→ **EXERCISE OBJECTIVE**: Copy out exactly the stretch of the listing below that begins at the line containing "PBE0 run on Al3As2Sb" and ends at the line containing "La-substituted Pbca ZrO2", and copy nothing outside it.

Start of MATERIAL FOR THIS EXERCISE

DFT results

Compound, Case, Theory, Remark, Transition level above valence band (0/-2) [eV]
interstitial O in amorphous Ga-Zn oxide (Ga:Zn = 1:1), "at a site where it rests at charge 0 as a peroxide ion, with O bonded to Ga at 1.94 Å, Zn at 2.05 Å, Zn at 2.06 Å, and O bonded to Zn at 1.95 Å, Zn at 2.33 Å, Zn at 2.41 Å", r2SCAN, "a learned potential made the glass; not checked against measurements, and a related check on crystals missed; one site in one model", 0.27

vdW-DF run on La2CoSiO6 (#123) finished: theoretical electronic band gap = 0.00 eV
GW (G₀W₀@PBE) run on CuBiSCl2 (Cmcm) finished: theoretical electronic band gap = 1.21 eV [measured: band gap = 1.44 eV (polycrystal, optical transmission)]
GLLB-SC run on W3MoSe8 (P63/mmc) finished: theoretical electronic band gap = 1.28 eV
HSE06@PBE run on LaSO (#64), (001)-plane biaxial strain: -0.75% finished: theoretical electronic band gap = 2.57 eV [measured: unstrained LaSO (Cmce): band gap = 2.56 eV (powder, diffuse reflectance)]
GGA-PBEsol run on TeMoO6 (#99), lattice fixed to that of WMoO6 (remark: doubtful) finished: theoretical electronic band gap = 0.32 eV
LDA run on Rb2AgSbCl6 (Fm-3m), +2.4% biaxial strain in the (111) plane finished: theoretical electronic band gap = 0.87 eV
PBE0@PBE run on Mg3Cd3SeTe5 (#156), (10-10)-plane biaxial strain: +3.6% finished: theoretical electronic band gap = 1.81 eV
GGA-PBEsol run on Ag-Cu-In compound AgCu6In5 (#156), P = 8 GPa finished: theoretical electronic band gap = 0.00 eV
GGA-PBEsol run on ordered Hf0.25Zr0.75O2 (#38) finished: theoretical electronic band gap = 4.08 eV
revTPSS run on PbFe2HfO6 (R32) finished: theoretical electronic band gap = 0.00 eV
GGA-PBEsol run on KNCO (R3m) finished: theoretical electronic band gap = 4.43 eV
GGA-PBE run on manganese gallium sulfide (MnGa2S4), freestanding sheet, strained +0.75% along both in-plane axes finished: theoretical electronic band gap = 0.00 eV
GW (G₀W₀@PBE) run on zinc tin oxide (ZnSnO2) (#99) finished: theoretical electronic band gap = 2.34 eV
GGA-PBEsol run on Co3Cu3Sn2 (Pmm2) finished: theoretical electronic band gap = 0.00 eV
PBE+D3 run on Bi3SbSeTe5 (Cm) (remark: doubtful: the gap is so narrow that the bands may be crossed or inverted) finished: theoretical electronic band gap = 0.11 eV
PBE0 run on copper silver chloride (CuAgCl2) (#115), P = 2 GPa finished: theoretical electronic band gap = 2.77 eV
HSE03 run on ordered ZrSe0.5Te1.5 (#156) finished: theoretical electronic band gap = 0.00 eV
r²SCAN run on RuTiCN (#186), lattice fixed to that of RuCrCN finished: theoretical electronic band gap = 0.00 eV
r²SCAN run on ScNbH2 (Pmmm), +2.4% uniaxial strain along [100], other dimensions held finished: theoretical electronic band gap = 0.00 eV
HSE06@PBE run on defect chalcopyrite ZnGa2Se4 (#82), (001)-plane biaxial strain: +2% finished: theoretical electronic band gap = 2.11 eV [measured: unstrained ZnGa2Se4 (defect chalcopyrite, I-4): band gap = 2.2 eV (298 K, approximate)]
HSE06@PBE run on Al2AsPO8 (#82), (001)-plane biaxial strain: +1.2% finished: theoretical electronic band gap = 6.64 eV
LAK run on ordered W0.25Mo0.75Se1.5Te0.5 (#156) finished: theoretical electronic band gap = 0.84 eV
GGA-PBE run on NbOBrI, freestanding sheet, strained +0.75% along both in-plane axes finished: theoretical electronic band gap = 1.03 eV
PBE+SOC run on ordered Cd0.5Zn0.5S (#156) finished: theoretical electronic band gap = 1.41 eV
HSEsol run on AlBN2 (#187) finished: theoretical electronic band gap = 4.26 eV
PBE0 run on Al3As2Sb (#119) finished: theoretical electronic band gap = 2.54 eV
TPSS run on NbW2Mo (P2/m), +1% biaxial strain in the (001) plane finished: theoretical electronic band gap = 0.00 eV
SCAN run on BaSrTi2O6 (Cm) finished: theoretical electronic band gap = 2.76 eV [measured: Ba0.5Sr0.5TiO3 (alloy, Pm-3m): optical gap = 3.2 eV (film, spin-coated at 8000 rpm on Si(100), annealed 850 C, reflectance Tauc plot)]
HSE06@PBE run on ordered WS0.75Se1.25 (#156), (0001)-plane biaxial strain: -1% finished: theoretical electronic band gap = 1.34 eV
PBE+D3(BJ) run on zirconium platinum sulfide (ZrPtS4) (#10), uniaxially strained by +3% along [010] finished: theoretical electronic band gap = 0.44 eV
AM05 run on chromium manganese arsenide (CrMnAs2) (#164) finished: theoretical electronic band gap = 0.00 eV
GGA-PBEsol run on paraelectric LiTaO3, P = 12 GPa finished: theoretical electronic band gap = 3.40 eV [measured: LiTaO3 (R3c) at ambient pressure: band gap = 4.7 eV]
Computed values

Pca2₁ HfO2 with 6.25% Ti on the cation sites, (111) film at -1% biaxial strain, one quasi-random Hf30Ti2O64 cell, uniform polarization reversal with oxygen crossing the cation planes, through Pbcm / HSE06 on r²SCAN+rVV10 geometries / calculated bandgap energy (at the transition state) 4.76 eV
La-substituted Pbca ZrO2 (antipolar orthorhombic), La/(all cations) = 18.8%, compensating O vacancy site fraction = 4.69%, stress-free, one quasi-random Zr26La6O61 cell / r²SCAN+rVV10 (remark: not checked against measurements) / calculated bandgap energy (counting any defect levels) 3.96 eV
indium-doped wurtzite GaN (16.7% of cation sites), (0001) film at -1% biaxial strain, one quasi-random Ga40In8N48 cell / HSE06 on r²SCAN+rVV10 geometries (remark: this method missed its lab check) / calculated bandgap energy (counting any defect levels) 2.66 eV
a parallel bilayer of MoSe2 in AbA BcB stacking, at -4% biaxial strain, sites lettered from the bottom, anions in capitals / HSE06 on r²SCAN+rVV10 geometries (remark: not checked against measurements) / calculated bandgap energy 1.72 eV
tetragonal (P42/nmc) ZrO2 co-doped with Gd on 12.5% and Ge on 6.25% of the cation sites, with compensating vacancies on 3.12% of the O sites, stress-free, one quasi-random Zr26Gd4Ge2O62 cell / HSE06 (remark: not checked against measurements; the tetragonal cell is distorted, and is tetragonal only on average; 4f levels left out) / calculated bandgap energy (counting any defect levels) 5.48 eV
wurtzite Ga0.75Sc0.25N with B on 12.5% of the cation sites, stress-free, one quasi-random Ga30Sc12B6N48 cell / HSE06 (remark: this method missed its lab check) / calculated bandgap energy (counting any defect levels) 3.11 eV
layered hexagonal ZnO doped with 33.3 cat% Mg, held flat, clamped to the wurtzite phase's (0001) plane at -1% biaxial strain, one quasi-random Zn32Mg16O48 cell / HSE06 on r²SCAN+rVV10 geometries (remark: this method missed its lab check) / calculated bandgap energy (counting any defect levels) 3.77 eV
perovskite modification of SrTiO3, (001) film at -0.5% biaxial strain, space group I4cm / DD-PBE0 on r²SCAN+rVV10 geometries (remark: not checked against measurements) / calculated bandgap energy 3.43 eV
halite-type Al0.75Sc0.25N with indium replacing 8.33% of the host cations, stress-free, one quasi-random Al32Sc12In4N48 cell / r2SCAN (remark: the same calculation in HSE06 missed its lab check) / calculated bandgap energy (counting any defect levels) 2.33 eV
Pca2₁ HfO2, (001) film at +2% biaxial strain, lowest unconstrained path found for polarization reversal in 32 formula units / HSE06 on r²SCAN+rVV10 geometries / calculated bandgap energy (at the transition state) 6.24 eV
wurtzite GaN with Sc on 41.7% of the cation sites, (0001) film at +1% biaxial strain, one quasi-random Ga28Sc20N48 cell, lowest unconstrained path found for polarization reversal in 48 formula units / HSE06 on r²SCAN+rVV10 geometries / calculated bandgap energy (at the transition state) 3.35 eV
Sr2TiO4 in the Ruddlesden-Popper structure with potassium on strontium sites and tantalum on titanium sites (2 K and 2 Ta in 4 formula units), lowest arrangement found, stress-free, space group P4mm / DD-PBE0 on r²SCAN+rVV10 geometries (remark: not checked against measurements) / calculated bandgap energy 3.58 eV
boron-doped wurtzite Al0.75Sc0.25N (8.33% of cation sites), (0001) film at +1% biaxial strain, one quasi-random Al32Sc12B4N48 cell / LDA (remark: the same calculation in HSE06 missed its lab check) / calculated bandgap energy (counting any defect levels) 2.03 eV
non-polar orthorhombic (Pbcn) Hf0.75Zr0.25O2 with uncompensated vacancies on 3.12% of the O sites, stress-free, one quasi-random Hf24Zr8O62 cell / HSE06 on r²SCAN+rVV10 geometries (remark: not checked against measurements) / calculated bandgap energy (counting any defect levels) 1.80 eV
zinc blende GaN with Zn on 8.33% of the cation sites and Si on 8.33% of the cation sites, stress-free, one quasi-random Ga40Zn4Si4N48 cell / HSE06 on r²SCAN+rVV10 geometries (remark: this method missed its lab check) / calculated bandgap energy (counting any defect levels) 2.68 eV
perovskite SrHfO3, (110) film at -2% biaxial strain, space group Pnma / HSE06 on r²SCAN+rVV10 geometries (remark: not checked against measurements) / calculated bandgap energy 5.97 eV
perovskite-type SrTiO3 in which zirconium replaces 1 of the titanium atoms in 4 formula units, (001) film at -2% biaxial strain, space group P4 / DD-PBE0 on r²SCAN+rVV10 geometries (remark: not checked against measurements; for one orientation of the dopants) / calculated bandgap energy 3.73 eV
wurtzite GaN, (0001) film at -1% biaxial strain, uniform polarization reversal through the layered hexagonal structure / HSE06 on r²SCAN+rVV10 geometries / calculated bandgap energy (at the transition state) 3.55 eV
Ti-doped Pbcn Hf0.5Zr0.5O2 (3.12 cat.% Ti), stress-free, one quasi-random Zr16Hf15TiO64 cell / r²SCAN+rVV10 (remark: not checked against measurements) / calculated bandgap energy (counting any defect levels) 4.00 eV
Mg-Ta co-doped h-BN-like AlN (25% Mg, 12.5% Ta of cation sites), constrained to be planar, clamped to the wurtzite phase's (0001) plane at -1% biaxial strain, one quasi-random Al30Mg12Ta6N48 cell / PBEsol (remark: the same calculation in HSE06 missed its lab check) / calculated bandgap energy (counting any defect levels) 0.66 eV
tetragonal (P42/nmc) HfO2 with Al on 12.5% of the cation sites and F on 6.25% of the anion sites, stress-free, one quasi-random Hf28Al4O60F4 cell / HSE06 on r²SCAN+rVV10 geometries (remark: not checked against measurements; the tetragonal cell is distorted, and is tetragonal only on average) / calculated bandgap energy (counting any defect levels) 6.10 eV
ZrO2:La,Si (antipolar Pbca, La = 6.25% of cations, Si = 3.12% of cations, compensating V_O = 1.56% of O sites), stress-free, one quasi-random Zr29La2SiO63 cell / HSE06 on r²SCAN+rVV10 geometries (remark: not checked against measurements) / calculated bandgap energy (counting any defect levels) 5.24 eV
Pca2₁ Hf0.5Zr0.5O2 with 6.25% Ce on the cation sites, (001) film at +2% biaxial strain, one quasi-random Hf15Zr15Ce2O64 cell / PBEsol (remark: not checked against measurements) / calculated bandgap energy (counting any defect levels) 2.00 eV
monoclinic (P21/c) HfO2 with Al on 18.8% of the cation sites and compensating vacancies on 4.69% of the O sites, stress-free, one quasi-random Hf26Al6O61 cell / HSE06 (remark: not checked against measurements) / calculated bandgap energy (counting any defect levels) 5.66 eV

First-principles data

Compound; Symmetry; Method; Result
silver(II) triflate (AgC2S2O6F6); P-1; r²SCAN+rVV10 shifted to the HSE06 gap; "589 nm refractive index for polarization 44° off the c-axis 1.59; 589 nm refractive index for polarization 48° off the c-axis 1.93; principal refractive index at 589 nm (6° from a) 2.90"
Pb2Mn2CrO9; P-1; r²SCAN+U shifted to the HSE06 gap; "589 nm refractive index for polarization 48° off the c-axis 2.54; index of refraction at 37° to the b-axis for a wavelength of 589 nm 2.56; principal refractive index at 589 nm (25° from a) 2.67"
Nd4PdO7; P-1; r²SCAN shifted to the HSE06 gap; "index of refraction at 28° to the b-axis for a wavelength of 589 nm 2.07; principal refractive index at 589 nm (26° from a) 2.22; RI at 589 nm (along c) 2.37"
Rb6U2Mo4O21; P-1; r²SCAN shifted to the HSE06 gap + spin-orbit coupling; "principal refractive index at 589 nm (41° from a) 1.86; 589 nm refractive index for polarization 16° off the c-axis 1.88; index of refraction at 50° to the b-axis for a wavelength of 589 nm 1.89"
KAg2InF6; P21/c; r²SCAN shifted to the HSE06 gap; "refractive index approximately perpendicular to (001) at a wavelength of 589 nm 1.56; refractive index n along [010] at λ = 589 nm 1.57; principal refractive index at 589 nm (5° from a) 1.57"
Tl2AgCuS2; Ibam; r²SCAN+rVV10 shifted to the HSE06 gap; "n_a(589 nm) 3.65; refractive index n along [010] at λ = 589 nm 3.82; RI at 589 nm (along c) 4.01"
Cs4NaAg3F12; I4/mmm; r²SCAN shifted to the HSE06 gap; "ordinary refractive index at 589 nm 2.74; RI at 589 nm (along c) 4.99"
MgTeO4; Cmmm; r²SCAN shifted to the HSE06 gap; "n_a(589 nm) 1.96; refractive index n along [010] at λ = 589 nm 1.84; RI at 589 nm (along c) 1.96"
ScInO3; P6_3/mmc; r²SCAN shifted to the HSE06 gap; "ordinary refractive index at 589 nm 2.05; RI at 589 nm (along c) 2.00"
C10H10Cl2; P2_1; r²SCAN+rVV10 shifted to the HSE06 gap; "refractive index n along [010] at λ = 589 nm 1.78; principal refractive index at 589 nm (25° from a) 1.80; 589 nm refractive index for polarization 13° off the c-axis 1.87"
LaTmS3; Pnma; r²SCAN shifted to the HSE06 gap; "n_a(589 nm) 2.75; refractive index n along [010] at λ = 589 nm 2.74; RI at 589 nm (along c) 2.70"
BiCdFeO4; Cmcm; r²SCAN+U shifted to the HSE06 gap; "n_a(589 nm) 2.33; refractive index n along [010] at λ = 589 nm 2.44; RI at 589 nm (along c) 2.41"
Ba2AgF6; Cmce; r²SCAN shifted to the HSE06 gap; "n_a(589 nm) 1.70; refractive index n along [010] at λ = 589 nm 1.84; RI at 589 nm (along c) 1.77"
Sr2GeBr6; P21/c; r²SCAN+rVV10 shifted to the HSE06 gap; "principal refractive index at 589 nm (17° from a) 2.10; 589 nm refractive index for polarization 17° off the c-axis 2.12; refractive index n along [010] at λ = 589 nm 2.13"
SrPuO5; C2/c; r²SCAN shifted to the HSE06 gap; "refractive index n at 589 nm for polarisation normal to (100) 2.18; refractive index n along [010] at λ = 589 nm 2.28; RI at 589 nm (along c) 2.46"
C3H8N2O; P2_1/c; r²SCAN+rVV10 shifted to the HSE06 gap; "refractive index at 589 nm nearly normal to the bc plane 1.54; refractive index n along [010] at λ = 589 nm 1.58; 589 nm refractive index for polarization 6° off the c-axis 1.63"
C14H8AgN5; C2/c; r²SCAN+rVV10 shifted to the HSE06 gap; "589 nm refractive index for polarization 41° off the c-axis 1.67; refractive index n along [010] at λ = 589 nm 2.04; principal refractive index at 589 nm (48° from a) 2.14"
C18H12N4; P-1; r²SCAN+rVV10 shifted to the HSE06 gap; "589 nm refractive index for polarization 53° off the c-axis 1.56; index of refraction at 41° to the b-axis for a wavelength of 589 nm 2.07; principal refractive index at 589 nm (31° from a) 4.49"
ordered K1.5Na0.5MoO4; C2/c; r²SCAN shifted to the HSE06 gap; "refractive index at 589 nm nearly normal to the bc plane 1.79; refractive index n along [010] at λ = 589 nm 1.80; 589 nm refractive index for polarization 6° off the c-axis 1.82"
Sr3FeRhO6; R-3c; r²SCAN+U shifted to the HSE06 gap; "ordinary refractive index at 589 nm 2.11; RI at 589 nm (along c) 2.47"
Li3Fe3CrO8; C2/m; r²SCAN+U shifted to the HSE06 gap; "589 nm refractive index for polarization 45° off the c-axis 2.07; principal refractive index at 589 nm (10° from a) 2.42; refractive index n along [010] at λ = 589 nm 2.95"
C13H11NNiO6; P-1; r²SCAN+rVV10 shifted to the HSE06 gap; "589 nm refractive index for polarization 31° off the c-axis 1.67; index of refraction at 17° to the b-axis for a wavelength of 589 nm 1.81; principal refractive index at 589 nm (45° from a) 1.94"
NaLu(CO3)2; C2/c; r²SCAN shifted to the HSE06 gap; "589 nm refractive index for polarization 27° off the c-axis 1.52; refractive index n along [010] at λ = 589 nm 1.70; principal refractive index at 589 nm (44° from a) 1.71"
Pd3Se2S; P42/mbc; r²SCAN shifted to the HSE06 gap; "ordinary refractive index at 589 nm 4.96; RI at 589 nm (along c) 5.00"
NaLaTe2O8; I-4; r²SCAN shifted to the HSE06 gap; "ordinary refractive index at 589 nm 1.93; RI at 589 nm (along c) 1.90"
MnInIBr2; P2_1/m; r²SCAN+U+rVV10 shifted to the HSE06 gap; "principal refractive index at 589 nm (25° from a) 2.28; refractive index n along [010] at λ = 589 nm 2.38; 589 nm refractive index for polarization 14° off the c-axis 2.45"
RbAlTe2; I4/mcm; r²SCAN+rVV10 shifted to the HSE06 gap; "ordinary refractive index at 589 nm 2.46; RI at 589 nm (along c) 2.70"
C8H18N2O4; P-1; r²SCAN+rVV10 shifted to the HSE06 gap; "index of refraction at 14° to the b-axis for a wavelength of 589 nm 1.53; principal refractive index at 589 nm (47° from a) 1.59; principal refractive index at 589 nm (44° from a) 1.65"
ordered PbTe0.5Se0.5; R-3m; r²SCAN+rVV10 shifted to the HSE06 gap; "ordinary refractive index at 589 nm 6.85; RI at 589 nm (along c) 6.61"
SrCu2SnSe4; I222; r²SCAN+rVV10 shifted to the HSE06 gap; "n_a(589 nm) 3.42; refractive index n along [010] at λ = 589 nm 3.17; RI at 589 nm (along c) 2.99"
CsKCuSb; Cmcm; r²SCAN+rVV10 shifted to the HSE06 gap; "n_a(589 nm) 2.68; refractive index n along [010] at λ = 589 nm 3.06; RI at 589 nm (along c) 3.74"
Mg3PN; P2_1/m; r²SCAN shifted to the HSE06 gap; "refractive index at 589 nm nearly normal to the bc plane 2.54; refractive index n along [010] at λ = 589 nm 2.63; 589 nm refractive index for polarization 5° off the c-axis 2.65"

End of MATERIAL FOR THIS EXERCISE

→ **OUTPUT FOR THIS TASK**:
PBE0 run on Al3As2Sb (#119) finished: theoretical electronic band gap = 2.54 eV
TPSS run on NbW2Mo (P2/m), +1% biaxial strain in the (001) plane finished: theoretical electronic band gap = 0.00 eV
SCAN run on BaSrTi2O6 (Cm) finished: theoretical electronic band gap = 2.76 eV [measured: Ba0.5Sr0.5TiO3 (alloy, Pm-3m): optical gap = 3.2 eV (film, spin-coated at 8000 rpm on Si(100), annealed 850 C, reflectance Tauc plot)]
HSE06@PBE run on ordered WS0.75Se1.25 (#156), (0001)-plane biaxial strain: -1% finished: theoretical electronic band gap = 1.34 eV
PBE+D3(BJ) run on zirconium platinum sulfide (ZrPtS4) (#10), uniaxially strained by +3% along [010] finished: theoretical electronic band gap = 0.44 eV
AM05 run on chromium manganese arsenide (CrMnAs2) (#164) finished: theoretical electronic band gap = 0.00 eV
GGA-PBEsol run on paraelectric LiTaO3, P = 12 GPa finished: theoretical electronic band gap = 3.40 eV [measured: LiTaO3 (R3c) at ambient pressure: band gap = 4.7 eV]
Computed values

Pca2₁ HfO2 with 6.25% Ti on the cation sites, (111) film at -1% biaxial strain, one quasi-random Hf30Ti2O64 cell, uniform polarization reversal with oxygen crossing the cation planes, through Pbcm / HSE06 on r²SCAN+rVV10 geometries / calculated bandgap energy (at the transition state) 4.76 eV
La-substituted Pbca ZrO2 (antipolar orthorhombic), La/(all cations) = 18.8%, compensating O vacancy site fraction = 4.69%, stress-free, one quasi-random Zr26La6O61 cell / r²SCAN+rVV10 (remark: not checked against measurements) / calculated bandgap energy (counting any defect levels) 3.96 eV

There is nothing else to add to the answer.